Liu notes that he likes to “observe my subject[s] from a great distance” in order to portray them, and indeed his orchestration of his Fengjie laborer-models suggests the somewhat elitist distance of an artist from his subject. This charge could easily be leveled at a filmmaker like Jia, or indeed nearly any documentary filmmaker. But Jia himself seems quick to point up Liu’s forced interactions with locals, like his donations of toys to local kids, and his somewhat self-serious mannerisms, like his bumbling practice of martial arts, which he claims is his way of fending for himself and strengthening his body in the face of “a flawed legal system.”

Such moments emphasize Jia’s ambivalence about his own work as well as Liu’s, an acceptance or even deliberate attempt to problematize the artist’s role in the face of pressing social issues. This is further explored in the film’s second half, in which Liu visits Bangkok to paint portraits of sex-workers. Paired with the Fengjie series, it’s clear that Liu means to document, in some sense, the alienation of the working class from their labor, and as he reports at the end of the film, his intention is to use their bodies both to express something of himself and to give back to the subject something like dignity. And while Liu’s disquisitions on the difficulty and serious labor involved in being an artist seem a little dubious in light of the labor of his subjects, he is nonetheless realistic, even cynical, about the possibility of effecting real “change through art.”

Jia reinforces this with an image of Liu’s completed canvases of the laborers, set on the same rooftop where they were painted: the painted background of buildings, mountains, and riverboats eerily mirrors the already surrealized landscape of the Three Gorges Dam Project, but the works’ effectiveness ends with representation, documentation. One is tempted to contrast Liu’s statements about art and change with those of the incarcerated (indeed, practically disappeared) artist Ai Wei Wei, but it’s interesting to note the differences between the artists. Ai is the son of one China’s most famous modern poets, a victim of the Cultural Revolution, and his explicitly anti-authoritarian stance is born of a profound understanding of China’s bureaucracy and rulin class. Liu, like Jia, comes from a Northern industrial town and had to migrate to Beijing to make a life as an artist, an experience that parallels that of many migrant workers simply struggling to find a foothold in China’s burgeoning quasi-capitalist restructuring.

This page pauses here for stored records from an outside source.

## Ru3ZnSi2 (P4/mmm)
DFT-r2SCAN results
V/N: 13 Å3/atom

(001)-oriented polar orthorhombic Hf<sub>0.5</sub>Zr<sub>0.5</sub>O<sub>2</sub> (space group Pca2_1) between short-circuited nitrogen-terminated WN(0001) electrodes (8 cation planes thick, ordered alloy, NiAs-type WN strained to fit the film, abrupt single-domain model, polarization counted from cubic fluorite, at the interface that the polarization points away from) was studied in r2SCAN+rVV10 (remark: not checked against measurements; the electrode is strained by up to 7.2%; the relaxation didn't fully converge; an electrode reconstructed), where its vertical distance between the outermost film cations and the electrode's surface plane equals 3.81 Å, its intralayer buckling of the electrode's 1st layer equals 0.22 Å, its total Bader charge in the interface-side half of the electrode slab equals 2.50 e/nm², its mean Bader charge on the outermost oxygen atoms of the film equals -1.24 e and its maximum protrusion of film oxygen beyond the film's outermost cations equals 1.29 Å.
the clean Ru(0001) surface after uptake of 5.3 Br atoms/nm² (surface unit cell of 0.76 nm²) was studied in r2SCAN+rVV10 (remark: from a provisional projection), where its initial-state average ICOHP of the back bonds to Ru left unbroken, for surface Ru that gains 1 added Br neighbours equals -1.57 eV and its average back-bond ICOHP to Ru after surface modification (unbroken bonds, surface Ru with 1 added Br) equals -1.52 eV.
Within LAK + Landauer transport, Zn at the Σ3 (112)[1-10] symmetric tilt grain boundary in fcc Cu (substituting for Cu, 3.19 solute atoms per nm²) (remark: the same calculation in r2SCAN missed its lab check on pure metals' clean boundaries; may not be converged) is found to have a ΔRA relative to the clean boundary of 0.018 fΩ m², a RA of 0.127 fΩ m², an average reflection probability R of 12.5 % and a Landauer G/A of 0.9843 ×10¹⁵ S/m².
A surface O atom (bonded to 3 Hf; 3.2 Å below the adsorbate-free surface's top heavy atom) beside reacted InMe3 (split into C2H6In (on F) and CH3 (on Hf)) on fluorinated m-HfO<sub>2</sub>(-111) at a coverage of 18.3 F atoms nm⁻² (at a coverage of 0.76/nm²) was studied in r2SCAN on r2SCAN+rVV10 geometries (remark: the surface is metastable, as it has a lower form; other products may be lower), where its Bader effective charge of oxygen in the ground state equals -1.26 e and its O Bader charge (core-hole state, incl. hole charge) equals -0.77 e.
The reaction N-H* + GaMe3 → N-GaMe2* + CH4 (first ligand exchange) on AlN(10-10), with one NH2 on each top Al and one H on each top N (0.93 nm² cell) was studied in r2SCAN+rVV10 (remark: charges from the smooth valence density), where its net Bader charge of the reacting Ga at the TS equals 1.41 e and its net Bader charge of the reacting C at the TS equals -0.43 e.
the gas-phase reaction WO(OtBu)4 → WO(OH)(OtBu)3 + Me2C=CH2 was studied in PBE0-D3(BJ)//ωB97M-V (remark: not checked against measurements), where its enthalpy of activation at 298 K (one step) equals 185.2 kJ/mol.
Within transition-state theory on rev-vdW-DF2//r2SCAN+rVV10, the reaction [C4H7O]* + MoF6 → F* + [C4H7O]MoF5* at a full inhibitor layer of butanal (bound by butanal → C4H7O* + ½ H2; 5.6 per nm²) on TiN(100) (clean surface) (10 Pa gas pressure, 1.78 nm² cell) (remark: not checked against measurements; from a constrained structure, not a true saddle; its electronic state is in doubt; other bonds change too; the adsorbed precursor is ionized, so this holds only at about one per cell; the top may be a constrained point on the way into the layer; with estimated vibrations) is found to have a log10 of the site-normalised net rate (s⁻¹) at 250 °C, parallel reactions not considered of -3.1, a log10 of the site-normalised net rate (s⁻¹) at 400 °C, parallel reactions not considered of -2.3 and a log10 of the site-normalised net rate (s⁻¹) at 550 °C, parallel reactions not considered of -3.1.
Within r2SCAN-D4//ωB97X-D3(BJ), the gas-phase dissociative electron attachment e⁻ + Sc(NH2)2 → Sc(NH2)⁻ + NH2 (remark: not checked against measurements) is found to have a reaction threshold energy from thermochemistry at 0 K of 3.41 eV.
The reaction HCl(g) → HCl(surface, split or whole) on originally adsorbate-free (111) facet of bixbyite In<sub>2</sub>O<sub>3</sub> after an uptake of 1.7 HCl per nm² (surface unit cell of 1.78 nm²) was studied in (RPA+rSE)@PBEsol//r2SCAN+rVV10 (remark: not checked against measurements), where its average reaction energy from zero to this coverage equals -2.36 eV.
Within HSE06 on r2SCAN geometries, an O atom (neighbours Ga at 1.92 Å (which has 4 O), Zn at 1.94 Å (4 O), Ga at 2.00 Å (4 O), Ga at 2.18 Å (5 O); 2.53 Å from the defect) at interstitial H (charge 0; as H on metal; nearest metals Zn at 1.8 Å, Zn at 2.1 Å, In at 2.6 Å, Zn at 2.8 Å and In at 3.1 Å) in amorphous InGaZnO<sub>4</sub> quenched at 3 K/ps (remark: a learned potential made the glass; the structure isn't a minimum in HSE06; this form is never the stable one in HSE06) is found to have an A<sub>iso</sub>(¹⁷O) of -19.4 MHz, a ¹⁷O hyperfine principal value (smallest in magnitude) of -9.7 MHz, a ¹⁷O hyperfine tensor eigenvalue of second-largest magnitude of -9.8 MHz and a largest-magnitude ¹⁷O A-tensor principal component of -38.7 MHz.
The Ni<sub>Si</sub> defect in GeSi<sub>3</sub> (No. 115) (at the 1c position of the ordered alloy, a site surrounded by 4 Si at 2.36 Å on average, with chemical potentials set to their elemental values) was studied in HSE (remark: a hybrid suits this metal reservoir poorly; not checked against measurements), where its formation energy (E<sub>F</sub> = E<sub>g</sub>/2) equals 1.91 eV, its stable charge state q at midgap E<sub>F</sub> equals -1 e, its E<sub>f</sub>(q = 0, E<sub>F</sub> = E<sub>VBM</sub>) equals 1.94 eV and its E<sub>f</sub>(q = -1, E<sub>F</sub> = E<sub>VBM</sub>) equals 2.37 eV.
An In atom (neighbours O at 2.13, 2.14, 2.18, 2.20, 2.20 and 2.26 Å; nearest metal Ga at 3.04 Å; 3.17 Å from the defect) at interstitial H (charge +1; as a hydroxyl; nearest metals Ga at 2.4 Å, In at 2.7 Å, Ga at 2.8 Å, In at 2.8 Å and In at 2.8 Å) in amorphous In-Ga-Zn oxide (In:Ga:Zn = 4:2:3) was studied in r²SCAN (remark: not checked against measurements; a learned potential made the glass; without the cell's charged background, about 0.2 eV higher per unit of positive charge; with the core hole its sign may differ), where its In 1s binding energy shift in the initial-state approximation, relative to the In mean in the pristine film equals -0.45 eV and its initial-state In 1s core-level binding energy shift relative to the same atom in the defect-free structure equals 0.33 eV.
polar o-HfO<sub>2</sub> with 3.12% of the cations replaced by Ba and 1.56% of the O sites left vacant as compensation ((111)-oriented film at +1% epitaxial strain, biaxial, one Hf<sub>31</sub>BaO<sub>63</sub> special quasirandom structure, uniform switching in which polar layers become spacers and vice versa) was studied in HSE06 on r2SCAN+rVV10 geometries (remark: not checked against measurements; may be too low, as this method's own top may lie elsewhere), where its ferroelectric switching barrier equals 49.6 meV per formula unit.
Within HSE06-D3//r2SCAN+rVV10, NEt3 adsorbed on hydroxylated anatase TiO2(001), with 4.7 terminal OH per nm² (coverage 0.78 per nm², reacted: C6H16N (with H from the surface, unbound)) (remark: not checked against measurements; the real surface's reconstruction is left out; other products may be lower) is found to have a reactive adsorption energy from the gas (negative if exothermic) of -1.43 eV.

Thus, when Liu likens his “ruined, incomplete” canvases to the works of the ancient Northern Wei dynasty, he is not - or is not only - pompously aggrandizing his own artistic work, nor is he taking a deliberately nationalist stance against the valorization of Western classical art. He is also revealing part of his interest in the mystery of lost civilizations, something of which he finds in the used and discarded lives, experiences, and bodies of his subjects. For Liu, as for Jia, the background that surrounds these figures is shaky, sketchily rendered, even evaporating, but the bodies themselves remain ineluctable. Equivocal though it is, art is nonetheless also something that must struggle to break free of repressive circumstances, an assertion that Jia renders in an oblique final image: two blind men roaming through a Bangkok market crooning loudly through a portable karaoke machine.